The predominant influence on the illumination of this manuscript, however, was clearly that of the Boucicaut Master and his workshop. The Annunciation conforms closely to a type found in the Zwemmer Book of Hours and in Walters Art Gallery, Ms 238 (M. Meiss, French Painting in the Time of Jean de Berry: The Boucicaut Master, figs 120, 121), and the Burial of the Dead is modelled on the scene found in Berlin-Dahlem, Staatliche Museen, Kupferstichkabinett, Ms 78 C 4 (Meiss, fig. 152). The Annunciation to the Shepherds, the Flight into Egypt, and the Office of the Dead also correspond to compositions characteristic of the Boucicaut Master and his followers. The majority of the miniatures are placed against the tesselated background, usually of burnished gold, red and blue, that is usually found with miniatures from this school.

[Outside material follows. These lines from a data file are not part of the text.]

First-principles data

According to HSE06, substitutional Ba on the La site in lanthanum indium oxide [P6_3/mmc] (on 1 of 6 sublattice sites) (remark: doubtful: the k-mesh, or the interpolation on it, may be too coarse) has a calculated width of the largest electronic gap close to EF of 3.428 eV and a calculated energy separation between the highest filled and lowest empty states of 0.000 eV.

Computed values

[r²SCAN] SrZrTeO6 (space group P312): K0 = 96 GPa
[r²SCAN] SrZnBiH (space group P3m1): K0 = 43 GPa
[PET-OMat-S (machine-learned potential)] Ba2AuCuAs2 (space group P-6m2): K0 = 52 GPa
[PET-OMat-S (machine-learned potential)] CoNi4Ru2Al4 (space group P3m1): K0 = 165 GPa
[HSE] KIrTe2 (space group P-3m1): K0 = 51 GPa
[PET-OMAD-S (machine-learned potential)] La2Pd3CuSi4 (space group P-4m2): K0 = 118 GPa
[r2SCAN+D3(BJ)] C7H8N4O (space group P21): K0 = 12 GPa
[GGA-PBEsol] Ag7Ga (space group Pmmm): K0 = 114 GPa
[EAM (force field)] Fe2PtPdNi4 (space group Pmm2): K0 = 168 GPa
[PET-OMat-S (machine-learned potential)] PdCoAu6 (space group I4/mmm): K0 = 137 GPa
[GGA-PBEsol] TaIr3Al2 (space group P4/mmm): K0 = 267 GPa
[PET-OMat-S (machine-learned potential)] Cu2ZnGeS4 (space group Ama2): K0 = 74 GPa
[PET-OMat-S (machine-learned potential)] TiCuNiGa (space group F-43m): K0 = 151 GPa
[r²SCAN] TiOsFeAl (space group F-43m): K0 = 207 GPa
[GGA-PBEsol] CdZnS2 (space group P4/mmm): K0 = 90 GPa
[HSE] Ti3W5 (space group Im-3m): K0 = 235 GPa
[r²SCAN] SrCaCuO2F2 (space group Cmcm): K0 = 108 GPa
[r²SCAN] Y2RuNiGe4 (space group Amm2): K0 = 110 GPa
[rev-vdW-DF2] Ag2HfCl6 (space group R-3): K0 = 23 GPa
[PET-OMat-S (machine-learned potential)] AgCoCu2Al6 (space group P3m1): K0 = 106 GPa
[r²SCAN] Ba3SiAlSn2 (space group Imm2): K0 = 35 GPa
[GGA-PBEsol] MgAs2O6 (space group P-31m): K0 = 144 GPa
[SevenNet-0 (machine-learned potential)] Ti5Co4Cu (space group P4/mmm): K0 = 143 GPa
[PET-OMat-S (machine-learned potential)] CrPt6As (space group P4/mmm): K0 = 169 GPa
[MACE-MPA-0 (machine-learned potential)] Hf4CN2 (space group P1), P1 configuration, 75% heteroatomic pairs: K0 = 240 GPa
[GGA-PBEsol] HfPd4Zn (space group F-43m): K0 = 178 GPa
[GGA-PBEsol] RbCuF6 (space group R-3), at the lattice parameters of CsCuF6: K0 = 7 GPa
[SevenNet-0 (machine-learned potential)] Rh2Pt7 (space group P-31m): K0 = 241 GPa
[MACE-MPA-0 (machine-learned potential)] MoPtCo (space group P21/m): K0 = 253 GPa
[MACE-MPA-0 (machine-learned potential)] Mo3Te2S2 (space group C2/m): K0 = 85 GPa
[PET-OMat-S (machine-learned potential)] Hg3ZnSTe3 (space group R3m): K0 = 38 GPa
[SevenNet-0 (machine-learned potential)] Pt12FeNi2 (space group I4/m): K0 = 220 GPa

Computed values

Compound & Symmetry & Method & Bulk modulus [GPa] & measured \\
\hline
Sc₂Nb₃Mn₉Al & #5 & DFT (r2SCAN) & 86 & - \\
yttrium cyanamide & #167 & DFT (r2SCAN) & 80 & - \\
Ti₁₅MnC₁₅H & #166 & DFT (r2SCAN) & 248 & - \\
CrRuSbO₆ & #102 & r²SCAN+U & 234 & - \\
Sr₃Ni₈B₈ & #12 & DFT (r2SCAN) & 88 & - \\
ErCoGe & P-62m & DFT (r2SCAN) & 102 & - \\
Na2MgMoO4 & Pmn21 & DFT (r2SCAN) & 86 & - \\
ZrMo₃N & #123 & DFT (r2SCAN) & 256 & - \\
TiMn7Ni8As8 & F-43m & DFT (r2SCAN) & 132 & - \\
Ti₂Co₃RhIn₂ & #132 & DFT (r2SCAN) & 159 & - \\
Li2GaMoO4 & P2/c & r²SCAN+U & 121 & - \\
AgMg2(PO4)2 & P21/c & DFT (r2SCAN) & 88 & - \\
NFO & #74 & DFT (r2SCAN) & 190 & NiFe2O4 (spinel, Fd-3m): bulk modulus = 182.3 GPa \\
TaMoFe4 & P63mc & DFT (r2SCAN) & 197 & - \\
zinc gallium sulfide & #227 & DFT (PBEsol) & 88 & - \\
Ba2MgO3 & C2/c & DFT (r2SCAN) & 78 & - \\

In3AuAs4 (space group I-42m) by PET-OMAD-S (machine-learned potential) => ΔE_f 0.0 eV atom⁻¹
NbAs (space group I41md), -1% biaxial strain in the (110) plane by CHGNet 0.3.0 (machine-learned potential) => lowest zone-center optical phonon frequency (negative if imaginary) 77.87 cm⁻¹
MnNiCu2 (space group I4/mmm) by vdW-DF-cx => net magnetic moment μ 1.0 μB/atom
ZrMoN (space group P4/nmm) by r²SCAN => volume 13 Å3/atom
SrCaSc4O8 (space group F-43m) by AM05 => ⟨ε_∞⟩ 4.119, n_∞ (orientational average) 2.030, extraordinary minus ordinary refractive index 0.000
ZrScInAl (space group I4/mmm) by MS-B86bl => theoretical VBM–CBM gap 0.0 eV
GeSi4C4Sn (space group P3m1) by PBEsol => density of states within about 0.2 eV of the Fermi energy 0.136 states/eV per atom
PN2F5 (space group P1), pressure: 3 GPa by rVV10 => lowest zone-center optical phonon frequency (negative if imaginary) 49.07 cm⁻¹
B4N3P (space group P3m1) by r²SCAN => density of states within about 0.2 eV of the Fermi energy 0.043 states/eV per atom
AuCd-type NbPt, [010]–[001] shear strain: +5.4% by SG4 (remark: without LO-TO splitting) => top zone-centre optical mode 217 cm⁻¹
Pb4S3Se (space group Pmmn), cell parameters taken from Hg4S3Se by PET-OMat-S (machine-learned potential) (remark: without LO-TO splitting) => top zone-centre optical mode 221 cm⁻¹
LiAgAl2S4 (space group I-4) by PBEsol => ε(0) 8
Si2GeSn (space group P3m1), -2% (10-10) biaxial strain by GFN1-xTB (tight binding) => volume 24 Å3/atom
α-yttrium dicarbide, under uniaxial strain of +1% in the [110] direction by CHGNet 0.3.0 (machine-learned potential) => lowest zone-center optical phonon frequency (negative if imaginary) 151.3 cm⁻¹
Sc3Ga2N5 (space group C2/m), cell parameters taken from Sc3In2N5 by HISS => theoretical VBM–CBM gap 2.9 eV
Ta5Al (space group Cmmm) by r²SCAN => lowest zone-center optical phonon frequency (negative if imaginary) 70.46 cm⁻¹
MgPO3 (space group R-3) by LDA => effective mass of electrons 0.92 m₀
LiCuGa2Se4 (space group I-4), ε = +1.5% along [110], all other strain components zero by HSE06 => theoretical VBM–CBM gap 2.0 eV
Sb4S3SeTe2 (space group R3m), [11-20]–[1-100] shear strain: +1.8% by r2SCAN+D3(BJ)-ATM => theoretical VBM–CBM gap 0.2 eV
TiSi3C4 (space group P-4m2) by TASK => harmonic average of the effective mass of holes over crystal directions 0.555 m₀
HfNbTa2Ge2 (space group Cmcm) by HSE06 => volume 18 Å3/atom
Cd3Ag (space group Cmmm) by PBEsol => lowest zone-center optical phonon frequency (negative if imaginary) 56.52 cm⁻¹
SiGe9 (space group R3m) by r²SCAN => volume 23 Å3/atom
CsRbV2N4 (space group F-43m) by N12-SX => volume 18 Å3/atom
NbIr5 (space group Cmmm) by PBEsol => lowest zone-center optical phonon frequency (negative if imaginary) 121.1 cm⁻¹
TiGeO4 (space group I-4m2), -2% (001) biaxial strain by SCAN+rVV10 => volume 11 Å3/atom
BaPdO3 (space group P6_3mc), under uniaxial strain of -1.2% in the [11-20] direction by B3PW91 => theoretical VBM–CBM gap 3.6 eV
CdPb4Te5 (space group I4/mmm) by HSE06 => theoretical VBM–CBM gap 0.7 eV
Hf2TiSe4Te2 (space group C2/m) by r2SCAN+D3(BJ) (remark: without LO-TO splitting) => top zone-centre optical mode 265 cm⁻¹
Ti4WC4 (space group I4/m) by HSE06 => volume 11 Å3/atom
GaB3N3As (space group P3m1) by PET-OMAD-S (machine-learned potential) (remark: without LO-TO splitting) => top zone-centre optical mode 1083 cm⁻¹
LaIrAs (space group I4_1md) by vdW-DF-C09 => density of states within about 0.2 eV of the Fermi energy 0.585 states/eV per atom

Formula & System & Method & Remark & min. d(H–Ir), adsorbate H to surface Ir [angstrom] \\
\hline
SiH3(NEt2) adsorbed on Ir(111), with a quarter layer of O in fcc hollows (2×2) & coverage 0.98 per nm², intact & rev-vdW-DF2 & at best metastable, as a reacted form is lower in r2SCAN+rVV10 & 1.86 \\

Ag3Pt2 [R-3m]
functional: HISS
theoretical bandgap energy: 0.0 eV

WO3 (tungsten(VI) oxide) [P-421m], -0.75% biaxial strain in the (100) plane
functional: r2SCAN+rVV10
remark: doubtful: the cells may differ in a second way, such as a distortion that only some of them made, so their differences needn't come from the stated change
theoretical bandgap energy: 1.9 eV
expt.: unstrained WO3 (P21/c): band gap = 2.7 eV (indirect)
formula	space group	experiment	functional	direction-averaged μe at 300 K [cm² V⁻¹ s⁻¹]	average in-plane electron mobility at 300 K (strain plane) [cm² V⁻¹ s⁻¹]	electron mobility μe normal to the strain plane at 300 K [cm² V⁻¹ s⁻¹]	isotropically averaged hole mobility (T = 300 K) [cm² V⁻¹ s⁻¹]	⟨μh⟩ in the strained plane (300 K) [cm² V⁻¹ s⁻¹]	hole mobility μ⊥ at 300 K (perpendicular to the strain plane) [cm² V⁻¹ s⁻¹]
cubic GaSb	-	electron mobility = 5000 cm²/(V s) (295 K), hole mobility = 1400 cm²/(V s) (sphalerite, 298 K)	PBEsol on HSE06 bands+SOC	34500	34500	34500	932.4	932.4	932.4
cubic ZrPtGe	#216	-	PBEsol on HSE06 bands+SOC	66.12	66.12	66.12	181.5	181.5	181.5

First-principles data

ordered SnSe₀.₈₇₅Te₀.₁₂₅ (#12) was studied in DFT-PBEsol, where its formation energy per atom equals -0.41 eV atom⁻¹.
Mo₂Re₂S₇Se (#156) was studied in optB88-vdW (remark: doubtful: it includes the strain energy of another functional's geometry), where its formation energy per atom equals -0.68 eV atom⁻¹.
Tl₄PbI₆ (#55) was studied in MACE-MPA-0 (machine-learned potential), where its formation energy per atom equals -0.81 eV atom⁻¹.
Within r2SCAN+rVV10, MoSi₃C₄ (#156) (remark: doubtful: it includes the strain energy of another functional's geometry) is found to have a formation energy per atom of -0.06 eV atom⁻¹.
WCo₃PtNi₃ (#115) was studied in MACE-MPA-0 (machine-learned potential), where its formation energy per atom equals -0.05 eV atom⁻¹.
Within PBE+D3(BJ), AlB3N3P (P3m1) is found to have a formation energy per atom of -0.82 eV atom⁻¹.
Within DFT-PBE, Pt₂Cu₃ (#194) is found to have a formation energy per atom of 0.30 eV atom⁻¹.
AgAl₃ (#221) was studied in PET-OMAD-S (machine-learned potential), where its formation energy per atom equals 0.03 eV atom⁻¹.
Within DFT (r2SCAN), HfTiC2 (space group R-3m, #166) is found to have a G of 189 GPa and an elastic modulus (E) of 452 GPa. Within DFT (r2SCAN), CoRu7 (space group P-6m2, #187) is found to have a G of 175 GPa and an elastic modulus (E) of 442 GPa.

First-principles data

Compound	Space group	System	Theory	Remark	Result
FrHBr<sub>2</sub>	C2/m, no. 12	-	r²SCAN	-	average volume per atom 34.1 Å^3/atom
BaYCuTe<sub>3</sub>	Cmcm, no. 63	-	r²SCAN	-	optical permittivity ε<sub>opt</sub> 8.11
PbGe<sub>2</sub>Br<sub>6</sub>	P-31m, no. 162	-	r2SCAN+rVV10	-	E<sub>form</sub> -0.69 eV/atom
BaCaNi<sub>4</sub>P<sub>4</sub>	P4/mmm, no. 123	-	r2SCAN, for the best-conducting or the mean polarisation	above a zero of ε1 at 1.78 eV that is too damped to count	E<sub>pl</sub> of the lowest plasmon mode (best-conducting or average polarization) 13.37 eV
Cd<sub>2</sub>Cl<sub>5</sub>(CN)	Cm, no. 8	-	r2SCAN+rVV10	-	net magnetization 0.00 Bohr magnetons per atom
HgTh<sub>2</sub>N<sub>2</sub>Se<sub>2</sub>	P4<sub>2</sub>/nmc, no. 137	-	HSE06	-	average volume per atom 22.1 Å^3/atom
Pb<sub>6</sub>Sn(CO<sub>3</sub>)<sub>7</sub>	R3, no. 146	-	HSE06	-	calculated SOC-corrected band gap 4.08 eV
BaPdO<sub>2</sub>	Cmcm, no. 63	-	r²SCAN	-	proportion of κ<sub>L</sub> due to wave-like phonon tunnelling at 300 K (Boltzmann equation, r2SCAN) 2 %; r2SCAN anisotropy ratio (max/min) of the lattice thermal conductivity κ<sub>L</sub> at 300 K 2.7; smallest principal value of the lattice thermal conductivity tensor at 300 K calculated with the r²SCAN functional 4.21 W/m-K; average frequency-normalised phonon broadening at 300 K at the r2SCAN level 2.3 %; lattice contribution to the thermal conductivity at 300 K, maximized over direction (Boltzmann equation, r2SCAN functional) 11.33 W/m-K; MFP below which phonons contribute 50% of κ<sub>lat</sub> at 300 K (r²SCAN, BTE) 19.8 nm
ZrOSe	P2<sub>1</sub>3, no. 198	-	r2SCAN+rVV10	-	net magnetization 0.00 Bohr magnetons per atom
MgAuGa	P-62m, no. 189	wavelength: 633, thickness: 10	PBEsol, for the best-conducting or the mean polarisation	-	E<sub>pl</sub> of the lowest plasmon mode (best-conducting or average polarization) 11.09 eV
NiAlSi	F-43m, no. 216	-	r2SCAN, for the best-conducting or the mean polarisation	-	E<sub>pl</sub> of the lowest plasmon mode (best-conducting or average polarization) 2.00 eV
LiScMg<sub>2</sub>Si<sub>2</sub>	P-4m2, no. 115	-	r2SCAN+rVV10	-	average volume per atom 20.9 Å^3/atom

a free-standing (-111) film of 6 cation layers cut from monoclinic (P21/c) Hf0.5Zr0.5O2 (Hf and Zr in alternate planes, bare, doped with 1 Ge for Hf per 44 Å² cell, dopants in the middle layers) was studied in one-shot HSE06 on r2SCAN+rVV10 orbitals and geometries (remark: not checked against measurements), where its solution energy E$_{sol}$ of Ge from rutile-type GeO$_{2}$, with release of monoclinic HfO$_{2}$ equals 1.132 eV per Ge.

First-principles data

At the SevenNet-0 (machine-learned potential) level, W2NbB2 (No. 127) shows an energy of formation of -0.45 eV per atom.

Computed values

formula	space group	system	theory	result
La4Zn	I4/mmm	-	r2SCAN meta-GGA	maximum magnetic moment on an individual atom 0.26 μ_B
SbF3	Ama2	-	r2SCAN meta-GGA	magnetization M 0.00 μ_B/atom
BaHgSbH	P3m1	element: Ba	r2SCAN meta-GGA	minimum frequency of the Γ-point optical and cell-doubling zone-boundary phonons (r2SCAN) 28 1/cm
CsRbCoH5	Ama2	-	r2SCAN meta-GGA	formation energy from the elements -0.19 eV per atom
Simulation summary

r²SCAN gives cubic spinel Zn2GeO4 in Fd-3m (no spin) a cell volume per atom of 10.3 A^3/atom. Experimentally, Zn2GeO4 (R-3) has a volume of 13.41 Å³/atom (diffraction). evGW0 from r2SCAN predicts that Hf2ON2 in P1 has an E_g^dir (evGW₀) of 3.57 eV. r2SCAN+rVV10 gives Ag2Ga intermetallic in P-3m1 (spin polarization neglected) a cell volume per atom of 16.6 A^3/atom. r2SCAN+rVV10 gives Cs2CaTe2 in Ibam a net magnetic moment μ of 0.00 μ_B/atom. G₀W₀@r2SCAN (with r2SCAN's spin-orbit coupling added) gives Be2GaAl5Si2N10 in P2_1 a calculated E_g^dir (G0W0+SOC) of 6.67 eV and a smallest vertical gap minus band gap by single-shot GW including spin-orbit effects of 0.00 eV. r²SCAN gives the sodium strontium nickel oxide NaSr6Ni3O12 in R32 a calculated smallest direct gap of 0.65 eV. the RPA on formation and cohesion (on r2SCAN's orbitals) gives CaF2 in P42/mnm a RPA energy of formation ΔE_f of -4.11 eV/atom and an E_coh (RPA) of 5.11 eV/atom. Experiment gives CaF2 (Fm-3m) a formation enthalpy of -1220 kJ/mol (298 K) and a cohesive energy of 1549 kJ/mol (atomization energy of the solid, per formula unit). r²SCAN gives the palladium gallium oxide PdGa2O3 in C2/m (remark: the magnetic order is undecided) a net magnetic moment μ of 0.07 μ_B/atom. r²SCAN predicts that the cobalt silicide Co3Si5 in Cmcm has a formation energy per atom of -0.39 eV/atom. r²SCAN gives the gold tin germanide AuSn5Ge in Cm a formation energy per atom of 0.14 eV/atom. r2SCAN+U gives WSiO3 in Pmma a largest local moment of 1.69 μ_B, a magnetization of 0.00 T and an energy of the lowest non-ferromagnetic order relative to the ferromagnetic state of -595.9 meV per magnetic atom. GGA-PBEsol gives U3Si in I4/mmm a cell volume per atom of 18.4 A^3/atom. In the lab, U3Si (Pm-3m) shows a volume of 20.52 Å³/atom (diffraction).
Simulation summary

HSE06 gives ordered Cd₀.₅Zn₀.₅Te (space group #115) a calculated band gap of 1.8 eV.
HSE06 with spin-orbit coupling gives Tl₃NbSe₄ (space group #217) a calculated band gap of 2.2 eV.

Crystal & Space group & measured & Method & Atomic volume [Å³/atom] \\
\hline
NaRb2P & P63/mmc & - & HSE06 & 34.1 \\
Sn8AuPd & C222 & - & r2SCAN & 24.8 \\
AlYGe & Cmcm & volume = 20.31 Å³/atom (diffraction) & PBE & 20.5 \\
CsPbO4C & Cm & - & r2SCAN & 18.8 \\
LaCoSi & P4/nmm & - & r2SCAN & 20.2 \\
B2H6 & P21/c & volume = 9.92 Å³/atom (diffraction) & r²SCAN+rVV10 & 8.7 \\
zircon-type HfSiO4 & - & volume = 10.73 Å³/atom (diffraction) & r²SCAN0 & 10.6 \\
PdCuNaO2 & Imma & - & r²SCAN+rVV10 & 14.2 \\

DFT results

compound	symmetry	case	theory	heat of formation [eV/atom]
trigonal Zn3Ga2N5	P-3m1	no spin	DFT (r2SCAN)	-0.15
BaMoS3	P21/m	-	DFT (r2SCAN)	-1.48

Computed values

* NbPd2 (Immm, #71): HSE03 near-Fermi-level density of states (DOS, window half-width ≈ 0.2 eV) 0.518 states/eV per atom, mean Fermi velocity ⟨vF⟩ 6.362 10⁵ m/s
* SrCd3O4 (Pm-3m, #221): WC near-Fermi-level density of states (DOS, window half-width ≈ 0.2 eV) 0.149 states/eV per atom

Computed values

Formula  Space group  System  Theory  Substitution energy [eV]
YGa$_2$Sb  P4/mmm  germanium dopant on an antimony site (GeSb), 1/8 substitution  PET-MAD-S 1.6 (machine-learned potential)  0.18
First-principles data

Formula  Space group  System  Theory  Result  measured
Ti5Si3  P63/mcm, No. 193  -  MS2  stiffness matrix element C33 298 GPa; stiffness matrix element C44 102 GPa; stiffness matrix element C66 94.8 GPa  C33 268 GPa (hexagonal Ti5Si3, 298 K), C44 93 GPa (hexagonal Ti5Si3, 298 K), C66 89.3 GPa (single crystal, rectangular parallelepiped resonance)
zincblende HgSe  -  -  r2SCAN+D3  TO phonon wavenumber at the Brillouin zone centre 121 cm^-1  zone-centre TO phonon 130 cm⁻¹
RbPSe6  Pca21, No. 29  -  optB88-vdW  a 11.977 Å; unit-cell parameter b 6.828 Å; c 11.345 Å  a = 11.776, b = 6.858, c = 11.46 Å (293 K, diffraction, on the paper's own axes)
δ-TiN  -  -  OFR2  TO phonon wavenumber at the Brillouin zone centre 532 cm^-1  -
Ni3Sn-type LaAl3  P63/mmc, No. 194  -  HSEsol  V/N 22 Å³/atom  -
zincblende CdTe  F-43m, No. 216  on the r2SCAN+rVV10 structure  DD-r2SCANH with spin-orbit coupling  calculated minimum direct band gap 1.59 eV  band gap 1.44 eV (cubic, direct)
EuPO4  P21/c  -  r2SCAN0  calculated minimum direct band gap 4.46 eV  -
perovskite KTaO3  -  -  r2SCAN+D3  stiffness matrix element C33 473 GPa; stiffness matrix element C44 108 GPa; stiffness matrix element C66 108 GPa  C44 109 GPa (cubic, single crystal, 298 K)
antifluorite Na2O  -  -  HSE06  a 5.519 Å  a = 5.55 Å (295 K)
1T-VSe2  P-3m1, No. 164  -  optB88-vdW  a 3.374 Å; c 6.213 Å  a = 3.36 Å (CdI2 type)
MgIn2S4  Imma  -  optB86b-vdW  V/N 22 Å³/atom  MgIn2S4 (Fd-3m): volume 21.80 Å³/atom (diffraction)
D023 ZrAl3  -  -  vdW-DF3-opt2  enthalpy of formation -0.5 eV/atom  formation enthalpy -206.4 kJ/mol (D023 tetragonal (tI16), 298 K, solution calorimetry in liquid Al)
Gd2CuO4  I4/mmm, No. 139  -  revPBE  calculated band-gap energy 0.0 eV  band gap 1.41 eV (powder, diffuse reflectance)
Ce15B8N25  R-3c  -  BLYP  a 14.450 Å; c 21.220 Å  a = 14.5, c = 21.155 Å (diffraction)
B2 TiNi  -  -  OFR2  local spin moment on Ti 0.00 Bohr magnetons; local spin moment on Ni 0.00 Bohr magnetons  -
chalcostibite CuSbS2  -  on the r2SCAN+rVV10 structure  B3LYP  calculated band-gap energy 2.0 eV  band gap 1.5 eV (approximate)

| Formula | Space group | Case | Functional | Result |
|---|---|---|---|---|
| NiInF6 | C2, No. 5 | element: Li | derived from the filling of voids (a learned potential's choice of filling) | gravimetric capacity when filled with Li 91 mAh/g |
| ZrRuSi | P-62m, No. 189 | - | DFT-r2SCAN | net magnetic moment μ 0.0 Bohr magnetons per atom |
| MnIr2B3 | P-62m, No. 189 | - | DFT-r2SCAN | mass density 13.24 g/cc; formation energy with respect to competing phases 135 meV per atom; cohesive energy of the solid 6.20 eV atom⁻¹; D(EF) 0.27 per eV per atom |
| GdMgPd | P-62m, No. 189 | - | DFT-PBE | modulus of rigidity 20 GPa; Young's modulus 55 GPa |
[HSE06] SrCaCoF7 (Pnma, no. 62), (100) face, terminated by F over CaF4, from the bulk band edges: ionization potential = 9.8 eV
[r2SCAN] D03 Ta3W (Fm-3m, no. 225), P as a dilute alloying solute (remark: it replaces Ta; with a chemical potential of -0.01 eV for the replaced atom): solution energy relative to the elemental solute = -0.59 eV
Calculated properties

* monoclinic WAlO4 (C2/m), (1 1 0) surface, thickness t = 9.7 Å: PBEsol surface energy 1.55 J/m²
* orthorhombic MgCuSnS4 (Imma), substitutional Zn on the Mg site (Zn_{Mg}), site fraction 1/4: HSE12 average DOS within approximately ±0.4 eV of the Fermi level 0.502 states/eV per atom
* tetragonal LaZnAs2 (P4/nmm): PBEsol (remark: without LO-TO splitting) highest phonon wavenumber at q = 0 (without LO–TO splitting) 202 1/cm
* orthorhombic ordered Ba0.5Ca0.5O (Pnma), substitutional Sc on the Ba site (Sc_{Ba}), site fraction 1/8: PBEsol substitution energy 0.90 eV
* monoclinic Sr2CaIn2As4 (C2/m), (0 1 0) surface, thickness t = 8.5 Å: r2SCAN surface energy 0.77 J/m²
* Zr6CoSi2 (P31m), neutral O interstitial, 27-atom cell, from the pure elements: OFR2 (remark: doubtful: it includes the strain energy of another functional's geometry) E_f -4.12 eV
* RhNi5In3Sn3 (Pmm2), neutral Sn vacancy (next to 3 In, 4 Ni and 2 Rh), 24-atom cell: HISS average DOS within approximately ±0.4 eV of the Fermi level 0.361 states/eV per atom
* LuCo3B2 (P6/mmm), neutral Co vacancy, 36-atom cell: EV93 average DOS within approximately ±0.4 eV of the Fermi level 0.562 states/eV per atom
* orthorhombic ZrSnS4 (Imma), (1 1 0) surface, thickness t = 7.7 Å: rSCAN ionization potential (IP) 6.49 eV
* trigonal SrYZn2Ga2 (P-3m1), neutral Ga antisite on the Zn site (Ga_{Zn}), 24-atom cell, μi = μi(pure element): PBEsol E_f -0.20 eV
* zircon-type lutetium vanadate (I4_1/amd): PBEsol formation energy -3.04 eV/atom
* Na2SnF6 (P42/mnm), neutral F interstitial, 36-atom cell: PBEsol total spin moment per cell 1 μ_B, highest spin magnetic moment among all atomic sites 0.477 μ_B
* MnGaSn, (001) slab, approximately 12 Å thick, with In on the outermost Sn sites: PBEsol mean NN distance 2.634 angstrom, distance between the outermost atomic planes 10.11 angstrom, dNN between a substituted site and the rest of the film 2.837 angstrom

The subjects of the miniatures are:

f.13 John on Patmos.
f.19 Annunciation.
f.28v Visitation.
f.38 St George.
f.44 Crucifixion.
f.45 Nativity. Mary reclines on a red couch, while Joseph, seated beside her on a floor of plaited rushes, drys a cloth over a brazier. The child, naked in the manger, crawls towards the Virgin.
f.50 Annunciation to the Shepherds.
f.54 Presentation in the Temple.
f.57v Three Kings.
f.61v Flight into Egypt.
f.67 Coronation of the Virgin.
f.72v Pentecost.
f.81 God the Father enthroned, holding the orb and blessing, the tablets of the Old Law on the back of the throne on God's left and the chalice and host of the New Law on His right.
f.102v Office of the dead.
f.137 Burial of the dead. Two men lower the shrouded corpse into the grave in a walled cemetery; behind them a priest with a group of clerics and mourners, two angels above carrying the soul aloft in a patterned cloth, against a background of dark blue scrolling foliage on a black ground.